There’s nothing that the Orioles love quite so much as a player who strikes out a lot, hits a bunch of home runs, and should only ever serve as a first baseman or designated hitter. They had three such players on last year’s team and now, with Pedro Alvarez being re-signed to a minor league deal, they have all three of them back in the organization.
It’s only a minor league deal. My general rule is that it’s not worth either getting panicked or excited about a minor league deal. If a specific set of circumstances plays out where the player gets a chance to come up to MLB - either because there was an injury to someone else or because he’s hitting so well he can’t be ignored - that can be dealt with down the road.
For Alvarez in particular, it seems almost impossible that he would make the MLB roster unless there’s some kind of injury we don’t know about. That’s because FanRag’s Jon Heyman, who first reported that a deal was close, says that Alvarez will be working as an outfielder. You may have just laughed when you read that sentence.
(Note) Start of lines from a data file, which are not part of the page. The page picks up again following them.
Estimates from a network trained on simulations

| compound | symmetry | case | theory | result |
|---|---|---|---|---|
| In5Ga4 | No. 12 | - | ML-r2SCAN meta-GGA | reflectivity for light of wavelength 633 nm 85.0 % |
| Ag2(VO3)Cl | No. 62 | - | ML-r2SCAN meta-GGA | hole effective mass along the c axis 5.4 m_e |
| Al2Zn2In | No. 71 | - | ML-r2SCAN meta-GGA | longitudinal acoustic velocity 4.26 km s⁻¹ |
| SnO2Se2Cl8 | No. 15 | - | ML-r2SCAN meta-GGA | r2SCAN band gap without spin-orbit coupling 3.19 eV |
| Li2CuTiO4 | No. 12 | temp. 300 K | ML-r2SCAN+U | heat-carrier mean free path (median) 10.5 nm |
| BaCr2S4 | No. 2 | - | ML-r2SCAN+rVV10 | saturation magnetic polarisation Js 0.001 T |
| LiCuGa2Te2Zn2 | No. 5 | temp. 300 K | ML-r2SCAN+rVV10 | lattice thermal conductivity at a grain size of 100 nm 3.19 W/mK |
| Y9Ti3Cu16Ni8 | Amm2 | - | ML-r2SCAN meta-GGA | ε2 at 3 eV excluding the intraband (Drude) term 12.2 |
| MgZr3C3O | R3m | - | ML-r2SCAN meta-GGA | color coordinate L* 66.9 |
| Mg8Sc4PtRh3 | No. 12 | - | ML-r2SCAN meta-GGA | density of states at the Fermi level 0.560 per eV per atom |
| ordered ScHf0.5Ti0.5Ir2 | No. 25 | - | ML-r2SCAN meta-GGA | electronic density of states N(EF) with SO coupling 0.508 per eV per atom |
| interface of Hg0.375Zn0.375Cd0.25S0.125Se0.5625Te0.3125 with Al0.3125Ga0.6875As0.5Sb0.5 on a (001) GaAs0.0625Sb0.9375 substrate | - | - | ML-HSE06+SOC | predicted energy gap of Al0.3125Ga0.6875As0.5Sb0.5 0.78 eV |
| Co2Pt3Cu | No. 123 | - | ML-r2SCAN meta-GGA | bulk modulus B 223 GPa |
| BaTh(NbO4)2 | C2/c | at 300 K | ML-r2SCAN meta-GGA | phonon thermal diffusivity 0.93 mm²/s |
| NiCu5Au4 | No. 123 | - | ML-r2SCAN meta-GGA | ε2 at 5 eV excluding the intraband (Drude) term 5.10 |
| Pt3Ni20B6 | No. 225 | neutral nickel vacancy, Ni-rich | ML-r2SCAN meta-GGA | ΔM_tot 0.00 Bohr magnetons |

The left-handed hitting Alvarez should never play against left-handed pitchers. That’s all there is to that. The Orioles are already set with left-handed hitting outfielders who should maybe never play against lefty pitchers. New acquisition Seth Smith is in this category for a certainty. Hyun Soo Kim deserves more of a chance against lefties, but he may be in this category as well.
The Orioles are also already set with first baseman/designated hitter types between Chris Davis, Mark Trumbo, and Trey Mancini, but they had Davis and Trumbo last year too and that didn’t stop them from signing Alvarez to an MLB deal at right around this point in the 2016 spring training season.
Even the Orioles couldn’t possibly be this crazy, could they? Well, maybe, and so until it becomes clear Alvarez won’t be immediately in the MLB picture, if you’re a little nervous about this, that’s OK. I will be too. But don’t treat it as a guarantee that he’s going to be on the Opening Day roster right now.
More likely, Alvarez is going to be ticketed for Norfolk as injury insurance of some kind. There is no one worth worrying about down there who might lose playing time because of an Alvarez outfield experiment.
Two of the three guys who got a lot of time in the outfield at Norfolk last year, Christian Walker and Dariel Alvarez, are out of the picture. There are no prospects to block in the high minors, so it doesn’t much matter if Pedro Alvarez patrols left field or right field or whatever field for the Tides. He’s not taking time from anyone who matters.
For all of his faults and all of the challenges his presence may create for roster flexibility, the fact is that Alvarez hit 22 home runs in only 376 plate appearances last year. He slumped in April and May but revved up in the second half of the season when many of the other hitters were wilting.
If Alvarez makes the MLB club, he’ll earn $2 million this season, with incentives that could add as much as $3.5 million onto the contract. Alvarez has a very particular set of skills that can have value to an MLB team in the right circumstances. The price is right, though the fit for the current roster is not.